The former tribal councilor, Steven Thomas, received the personnel position at the country's largest casino last December as he was awaiting sentencing for stealing $177,000 from the tribe.

The tribe, which had labeled the federal prosecution an affront to its sovereignty, is now being forced to defend the hiring of a convict with close ties to tribal leadership. The case unfolding in tribal court on the tiny reservation in southeastern Connecticut is airing internal strife over the decision at a time when the tribe is pursuing casino projects in other states and attempting to revitalize its flagship Foxwoods property.

The challenge was filed by Charlene Jones, a tribal member who applied for the same job at Foxwoods and said she was passed over despite having stronger qualifications than Thomas. She said many other tribal members are upset over the hiring of Thomas.

"It baffles the mind," Jones said outside court. "He actually is the first face that our new employees are seeing for orientation."

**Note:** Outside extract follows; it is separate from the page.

Formula  Symmetry  Case  Method  Substitution energy [eV]
tetragonal CeNi9Si2  I41/amd  Pt-on-Ni substitution (12-fold site), 1-in-18 replacement  HSE06  -0.79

DFT results

At the HSE06 band edges on the r²SCAN+rVV10 line-up level, an MFM capacitor at 0 V (ferroelectric: tetragonal P4mm BaTiO3 (001), both electrodes: Pt (001)) (ferroelectric thickness 17 cation layers, TiO2 terminal planes, -2% strain along both in-plane axes, fcc platinum contacts strained to match the film, ideally abrupt interfaces, one domain) (remark: this method missed its lab check; sensitive to the k-mesh; carriers spilled into the film in r2SCAN+rVV10, so barriers and fields reflect a pinned band edge, not the interface) shows a Φn (P pointing away from the interface) of 0.93 eV, an n-type Schottky barrier with polarisation pointing towards the interface of 0.15 eV, a depth of the valence-band maximum below the electrode Fermi level (P away from the interface) of 2.47 eV and a p-type SBH (polarization into the interface) of 3.25 eV. According to HSE06 band edges on the r²SCAN+rVV10 line-up, a short-circuited RuAl(110)/wurtzite AlN(0001)/RuAl(110) capacitor (8 cation layers, CsCl-type RuAl pseudomorphic to the film, single ferroelectric domain, abrupt junctions) (remark: this method missed its lab check; the electrode is strained by up to 6.2%; an electrode reconstructed) has a Φn (P pointing away from the interface) of 2.75 eV, an n-type Schottky barrier with polarisation pointing towards the interface of 3.10 eV, a depth of the valence-band maximum below the electrode Fermi level (P away from the interface) of 2.93 eV and a p-type SBH (polarization into the interface) of 2.58 eV. At the r²SCAN+rVV10 level, FE Hf0.5Zr0.5O2(111) (Pca2_1) between (111)-oriented chromium plates with no voltage across them (6 cation layers thick, ordered alloy, bcc Cr strained to match the film, abrupt interfaces, single domain, polarization referenced to cubic fluorite) (remark: the same calculation in HSE06 missed its lab check; the electrode is strained by up to 6.0%; sensitive to spin) shows a Φn (P pointing away from the interface) of 1.07 eV, an n-type Schottky barrier with polarisation pointing towards the interface of 1.48 eV, a depth of the valence-band maximum below the electrode Fermi level (P away from the interface) of 3.53 eV and a p-type SBH (polarization into the interface) of 3.12 eV. At the spin-polarized r²SCAN+rVV10 on geometries relaxed without spin level, an MFM capacitor at 0 V (ferroelectric: tetragonal P4mm PbTiO3 (001), both electrodes: Cr (001)) (17 cation layers, PbO-terminated, bcc Cr strained to match the film, abrupt interfaces, single domain) (remark: the same calculation in HSE06 missed its lab check; carriers spilled into the film in r2SCAN+rVV10, so barriers and fields reflect a pinned band edge, not the interface) shows a Φn (P pointing away from the interface) of -0.12 eV, an n-type Schottky barrier with polarisation pointing towards the interface of 0.01 eV, a depth of the valence-band maximum below the electrode Fermi level (P away from the interface) of 2.17 eV and a p-type SBH (polarization into the interface) of 2.04 eV. At the PBEsol on r²SCAN+rVV10 geometries level, a shorted capacitor of polar (Pca21) Hf0.5Zr0.5O2 (001) between Mo(110) electrodes (8 cation planes thick, ordered alloy, bcc Mo strained to fit the film, abrupt single-domain model, polarization counted from cubic fluorite) (remark: the same calculation in HSE06 missed its lab check) shows a Φn (P pointing away from the interface) of 1.38 eV, an n-type Schottky barrier with polarisation pointing towards the interface of 1.17 eV, a depth of the valence-band maximum below the electrode Fermi level (P away from the interface) of 2.66 eV and a p-type SBH (polarization into the interface) of 2.86 eV. At the PBEsol on r²SCAN+rVV10 geometries level, a shorted capacitor of wurtzite Al0.75Sc0.25N (0001) between B-ended ZrB2(0001) electrodes (8 cation planes thick, ordered alloy with zigzag chains of the rarer cation, AlB2-type ZrB2 strained to fit the film, abrupt single-domain model) (remark: the same calculation in HSE06 missed its lab check) shows a Φn (P pointing away from the interface) of 1.43 eV, an n-type Schottky barrier with polarisation pointing towards the interface of 2.55 eV, a depth of the valence-band maximum below the electrode Fermi level (P away from the interface) of 2.32 eV and a p-type SBH (polarization into the interface) of 1.21 eV. According to PBEsol with a finer k-mesh on r²SCAN+rVV10 geometries, a polar Pca2_1 HfO2(001) slab between the Mo faces of two MoN(0001) electrodes shorted together (8 cation monolayers, single-domain state, abrupt contacts to NiAs-type MoN strained onto the film, P defined relative to centrosymmetric cubic fluorite) (remark: the same calculation in HSE06 missed its lab check; the electrode is strained by up to 5.7%) has a Φn (P pointing away from the interface) of 1.47 eV, an n-type Schottky barrier with polarisation pointing towards the interface of 1.89 eV, a depth of the valence-band maximum below the electrode Fermi level (P away from the interface) of 2.94 eV and a p-type SBH (polarization into the interface) of 2.52 eV. At the r²SCAN+rVV10 level, a short-circuited Re(0001)/Hf0.5Zr0.5O2(001)/Re(0001) capacitor with a polar Pca2_1 film (8-cation-layer ordered-alloy film, hcp Re coherently strained to it, single domain, atomically abrupt interfaces, cubic fluorite as the polarization reference) (remark: the same calculation in HSE06 missed its lab check; the electrode is strained by up to 5.5%) shows a Φn (P pointing away from the interface) of 1.67 eV, an n-type Schottky barrier with polarisation pointing towards the interface of 2.26 eV, a depth of the valence-band maximum below the electrode Fermi level (P away from the interface) of 2.97 eV and a p-type SBH (polarization into the interface) of 2.37 eV. At the r²SCAN+rVV10 level, a short-circuited W(110)/Hf0.5Zr0.5O2(001)/W(110) capacitor with a polar Pca2_1 film (8 cation planes thick, ordered alloy, bcc W strained to fit the film, abrupt single-domain model, polarization counted from cubic fluorite, with W in place of all the outermost cations and 1 O added for each outermost cation at its top interface, polarized away from the top interface) (remark: the same calculation in HSE06 missed its lab check; the film became distorted at an interface) shows a Φn (P pointing away from the interface) of 2.30 eV, an n-type Schottky barrier with polarisation pointing towards the interface of 2.02 eV, a depth of the valence-band maximum below the electrode Fermi level (P away from the interface) of 2.35 eV and a p-type SBH (polarization into the interface) of 2.62 eV. At the TASK on r²SCAN+rVV10 geometries level, a shorted capacitor of tetragonal (P4mm) PbTiO3 (001) between SrO-ended SrRuO3(001) electrodes (17 cation planes thick, ending in TiO2, cubic perovskite SrRuO3 strained to fit the film, abrupt single-domain model, with Hf in place of all the outermost cations at its top interface, polarized toward the top interface) (remark: the same calculation in HSE06 missed its lab check; sensitive to spin; a band edge is near the Fermi level in r2SCAN+rVV10, so carriers may spill into the film) shows a Φn (P pointing away from the interface) of 1.95 eV, an n-type Schottky barrier with polarisation pointing towards the interface of 0.30 eV, a depth of the valence-band maximum below the electrode Fermi level (P away from the interface) of 0.51 eV and a p-type SBH (polarization into the interface) of 2.17 eV. At the RPBE on r²SCAN+rVV10 geometries level, an MFM capacitor at 0 V (ferroelectric: tetragonal P4mm KNbO3 (001), both electrodes: Rh (001)) (17 cation planes thick, ending in NbO2, fcc Rh strained to fit the film, abrupt single-domain model) (remark: the same calculation in HSE06 missed its lab check; sensitive to the k-mesh; carriers spilled into the film in r2SCAN+rVV10, so barriers and fields reflect a pinned band edge, not the interface) shows a Φn (P pointing away from the interface) of 0.08 eV, an n-type Schottky barrier with polarisation pointing towards the interface of -0.50 eV, a depth of the valence-band maximum below the electrode Fermi level (P away from the interface) of 1.56 eV and a p-type SBH (polarization into the interface) of 2.14 eV. At the TASK on r²SCAN+rVV10 geometries level, a polar Pca2_1 Hf0.5Zr0.5O2(001) slab between the Ti faces of two TiN(111) electrodes shorted together (thickness 8 cation planes, ordered alloy, NaCl-type TiN strained to the film, abrupt single-domain model, cubic fluorite as the polarization reference, top interface with 1/2 additional F per outermost cation, polarization up (toward the top)) (remark: the same calculation in HSE06 missed its lab check; sensitive to spin) shows a Φn (P pointing away from the interface) of 1.18 eV, an n-type Schottky barrier with polarisation pointing towards the interface of 0.95 eV, a depth of the valence-band maximum below the electrode Fermi level (P away from the interface) of 4.17 eV and a p-type SBH (polarization into the interface) of 4.40 eV.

The arguments at Thursday's pretrial hearing turned on whether Thomas could have been considered "in good standing" at the time he was hired. A tribal court judge took the arguments under advisement; it was not clear when a ruling would be issued.

Ursula Haerter, director of the Mashantucket Employee Rights Office, told the judge that being in good standing is the key requirement to being hired under the law that gives preference to tribal members. She said her office abided by guidance from tribal elders that a candidate could be considered to have that status as long as they had not been banished.

"At the time of hire, the incumbent was not banished, and therefore entitled to preference," said Haerter, who was arguing for the judge to dismiss the claim from Jones outright.

In February, Thomas was sentenced to three months of home confinement. The following month he was banished from tribal land for one year, with exclusions for his home on the reservation and his work at Foxwoods.

An attorney for Jones, Henry Sockbeson, said other tribal agencies have looked at the question of good standing differently. When the tribe was still issuing member stipends — payments that totaled more than $100,000 annually per adult but have since been suspended because of a financial downturn — he said members accused of a felony were ineligible to receive them until their cases were resolved in court.

"You shouldn't hire a person who is convicted of stealing from you to work for you in another position less than a year later," Sockbeson told the judge.

Thomas was convicted of theft after admitting that he misapplied the money by falsifying time cards in 2007, when he was assistant director of the tribe's natural resources department. A judge spared him prison time at sentencing, saying she was impressed by his reform before the investigation.

His brother, former tribal chairman Michael Thomas, is serving an 18-month prison sentence for embezzling more than $100,000 from the tribe.